Without my wife and my cofounder Romain, who are both much crazier than I am, I'd never have done it.

I quit my job last December to start Pretty Graph. I have enough savings to keep me going for just over a year. So, I need to get to ramen profitable asap.

I'm really enjoying my work. I have two part-time co-founders, who have quite busy jobs. So, sometimes things get hard to do on my own, but it was never going to be easy.

It is very satisfying to work on something that I really care about and want to build into something great over time. One thing I love about my new work life is the time I can take to pause and think through things. It's nice to just lighten things up sometimes, not take myself too seriously and just feel happy that I'm doing what I love in a city I love (London) with so much freedom.

Getting up in the morning has never been so easy and going to bed never so hard!

I am not quite to full-time on ridewithgps, but it's so close I can see it. Just knowing that I will, in a matter of a couple months, have only one focus is enough to get me working like crazy to make it happen. Until then it's odd-jobs to make rent.

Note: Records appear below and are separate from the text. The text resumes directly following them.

Relaxed surfaces of ZnTeInGa2As3 (Cmc21)

Miller indices refer to the conventional cell with roughly a = 8.3 Å, b = 14.3 Å, c = 6.8 Å. A slab's termination, or an adsorbate's site, needn't be the most stable one. Unless it was free, the lattice is the bulk crystal's, which may come from another functional.

A (110) slab (12 As, 8 Ga, 4 In, 4 Te and 4 Zn atoms), relaxed in r2SCAN+rVV10:
32
Lattice="6.8034 0 0 0 8.2738 0 0 0 26.4134" pbc="T T F"
As 4.274 0.102 6.985
Te 4.193 4.028 6.994
Ga 6.502 0.014 7.795
Zn 6.624 4.12 7.832
As 0.978 2.03 8.224
Ga 3.473 1.9 8.436
In 3.471 6.357 8.435
As 0.807 6.231 8.491
In 6.795 1.891 10.69
As 4.176 2.06 10.789
Ga 6.798 6.38 10.818
As 4.358 6.194 10.898
Ga 3.404 8.241 11.801
Zn 3.654 4.132 11.993
Te 0.949 4.192 12.065
As 0.972 8.203 12.087
As 4.374 4.192 14.326
Te 4.35 8.203 14.349
Zn 0.252 8.264 14.421
Ga 0.002 4.154 14.612
As 0.957 6.202 15.516
As 0.775 2.062 15.624
Ga 3.396 6.016 15.595
In 3.393 2.23 15.723
As 4.208 6.164 17.923
Ga 0.071 2.222 17.978
In 0.07 6.038 17.978
As 4.38 2.092 18.189
Zn 3.222 0.002 18.581
Ga 3.1 4.107 18.618
Te 0.792 0.093 19.419
As 0.872 4.019 19.429

A (100) slab (18 As, 12 Ga, 6 In, 6 Te and 6 Zn atoms), relaxed in r2SCAN+rVV10:
48
Lattice="6.8034 0 0 0 14.3219 0 0 0 26.9651" pbc="T T F"
As 0.949 1.154 7.029
As 4.351 13.168 7.029
Ga 3.202 0.802 7.798
Ga 6.603 13.52 7.798
Te 0.815 4.986 9.153
Te 4.217 9.336 9.153
In 0.079 2.258 9.268
In 3.481 12.064 9.268
As 4.226 2.332 9.39
As 0.824 11.99 9.39
Zn 3.248 4.481 9.85
Zn 6.65 9.841 9.85
Ga 3.419 1.029 11.325
As 4.349 6.059 11.287
As 0.948 8.263 11.287
Ga 0.017 13.293 11.325
As 0.98 1.194 11.493
Ga 0.003 6.002 11.476
Ga 3.405 8.32 11.476
As 4.382 13.128 11.493
Te 4.365 2.325 13.483
Zn 0.272 2.403 13.483
As 0.768 4.804 13.483
In 3.381 5.03 13.483
In 6.783 9.292 13.483
As 4.17 9.518 13.483
Zn 3.673 11.919 13.483
Te 0.964 11.996 13.483
As 0.98 1.194 15.472
Ga 0.003 6.002 15.489
Ga 3.405 8.32 15.489
As 4.382 13.128 15.472
Ga 3.419 1.029 15.64
Ga 0.017 13.293 15.64
As 4.349 6.059 15.678
As 0.948 8.263 15.678
Zn 3.248 4.481 17.115
Zn 6.65 9.841 17.115
As 4.226 2.332 17.575
As 0.824 11.99 17.575
In 0.079 2.258 17.697
In 3.481 12.064 17.697
Te 0.815 4.986 17.812
Te 4.217 9.336 17.812
Ga 3.202 0.802 19.167
Ga 6.603 13.52 19.167
As 0.949 1.154 19.936
As 4.351 13.168 19.936

A (010) slab (12 As, 8 Ga, 4 In, 4 Te and 4 Zn atoms), relaxed in r2SCAN+rVV10:
32
Lattice="6.8034 0 0 0 8.2891 0 0 0 26.2634" pbc="T T F"
As 0.63 0 6.985
Te 0.817 4.145 6.969
In 3.099 0 7.661
Zn 3.245 4.145 7.824
Ga 0.082 1.958 8.382
As 4.389 2.121 8.412
As 4.389 6.168 8.412
Ga 0.082 6.331 8.382
Ga 3.399 1.92 10.66
As 0.961 2.176 10.66
As 0.961 6.113 10.66
Ga 3.399 6.37 10.66
In 6.789 0 11.687
Zn 0.248 4.145 11.897
Te 4.347 4.145 11.876
As 4.184 0 11.969
As 0.782 4.145 14.294
Te 0.945 0 14.387
Zn 3.65 0 14.366
In 3.387 4.145 14.576
As 4.362 1.969 15.603
Ga 6.8 2.225 15.603
Ga 6.8 6.064 15.603
As 4.362 6.321 15.603
As 0.988 2.023 17.852
Ga 3.484 2.187 17.881
Ga 3.484 6.103 17.881
As 0.988 6.266 17.852
Zn 6.647 0 18.439
In 6.5 4.145 18.602
Te 4.218 0 19.294
As 4.032 4.145 19.279

A (130) slab (18 As, 12 Ga, 6 In, 6 Te and 6 Zn atoms), relaxed in r2SCAN+rVV10:
48
Lattice="6.8034 0 0 0 14.3483 0 0 0 26.7612" pbc="T T F"
As 4.335 1.399 7.053
As 0.684 13.035 7.094
In 3.166 13.528 7.649
Ga 6.569 0.823 7.722
Te 4.221 4.8 8.971
As 0.991 2.45 9.05
Te 0.832 9.452 9.066
Ga 3.48 2.253 9.198
As 4.396 11.947 9.322
Ga 0.085 12.03 9.262
Zn 6.67 4.472 9.719
Zn 3.273 9.889 9.788
In 0.015 1.086 11.118
Ga 3.427 13.239 11.18
As 4.2 1.214 11.319
As 0.782 6.013 11.326
As 4.368 8.41 11.311
As 0.984 13.025 11.312
In 3.414 5.972 11.402
Ga 0.027 8.373 11.374
Ga 3.4 9.319 13.346
As 0.967 9.593 13.27
Te 4.367 11.881 13.331
Zn 3.679 2.4 13.396
Te 0.965 2.45 13.431
Ga 6.802 5.012 13.415
Zn 0.277 11.931 13.365
As 4.369 4.738 13.492
As 4.386 1.306 15.45
Ga 3.429 5.957 15.387
As 4.184 8.318 15.436
In 0.012 8.359 15.359
As 0.798 13.116 15.443
As 0.966 5.921 15.451
Ga 0.025 1.092 15.581
In 3.416 13.245 15.643
Zn 6.675 4.441 16.973
Zn 3.268 9.858 17.042
As 0.994 2.384 17.44
Ga 3.486 2.301 17.5
Ga 0.078 12.078 17.563
Te 4.234 4.879 17.696
As 4.392 11.881 17.711
Te 0.819 9.53 17.791
Ga 3.167 13.508 19.04
In 6.568 0.803 19.112
As 4.085 1.295 19.667
As 0.934 12.932 19.709

A (110) slab (18 As, 12 Ga, 6 In, 6 Te and 6 Zn atoms), relaxed in r2SCAN+rVV10 with the first 16 atoms held:
48
Lattice="6.8034 0 0 0 8.2738 0 0 0 33.5876" pbc="T T F"
As 4.322 4.217 14.344
Te 4.296 8.194 14.362
Zn 0.189 8.255 14.398
Ga 6.756 4.157 14.585
As 0.92 6.198 15.491
As 0.73 2.061 15.601
In 3.34 2.235 15.702
Ga 3.355 6.019 15.663
Ga 6.756 2.224 17.925
In 6.741 6.009 17.886
As 4.132 6.183 17.987
As 4.322 2.045 18.097
Ga 3.355 4.086 19.003
Te 0.894 0.05 19.226
As 0.92 4.026 19.243
Zn 3.59 8.262 19.19
As 4.236 0.107 6.988
Te 4.157 4.027 7.003
Ga 6.468 0.013 7.789
Zn 6.597 4.119 7.817
As 0.943 2.027 8.222
Ga 3.437 1.899 8.446
In 3.433 6.36 8.435
As 0.769 6.231 8.487
In 6.752 1.887 10.682
As 4.137 2.06 10.804
Ga 6.758 6.38 10.812
As 4.32 6.191 10.893
Ga 3.374 8.232 11.814
Zn 3.62 4.139 12.008
Te 0.91 4.188 12.053
As 0.937 8.201 12.079
As 4.338 0.042 21.508
Te 4.311 4.055 21.534
Zn 0.218 4.104 21.58
Ga 6.776 0.011 21.774
As 0.918 2.052 22.695
Ga 3.356 1.863 22.775
As 0.735 6.183 22.784
In 3.351 6.356 22.905
As 4.171 2.012 25.1
Ga 0.035 6.344 25.141
In 0.031 1.883 25.153
As 4.345 6.216 25.365
Zn 3.195 4.125 25.771
Ga 3.066 8.23 25.798
Te 0.756 4.217 26.585
As 0.834 8.136 26.599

If there was a single founder instead of our team of three, we'd be at ramen profitability - a hazard of a larger bootstrapping team, however, it has huge benefits in ability to actually produce something.

Either that or you would still be developing, perhaps even given up and gone home
That's the other big benefit of having one or two other people there with you. You have your own cheerleading team - many times we have had conversations that get us re-psyched to tackle some hard problems that otherwise seemed daunting. Motivating myself would be hard without other people alongside me, giving up other social and business opportunities for what seems like a great idea.
I'm very interested in anyones opinions on this topic as well
I quit my job to do a startup, but it was only because we had gotten into an incubator. I don't really have any savings, since this was right after college, and so the money was completely necessary.

I'm a big believer in it, for similar reasons to the article. If the idea's so great, you should quit and do it all the time. It's not as if there's ever a lack of work.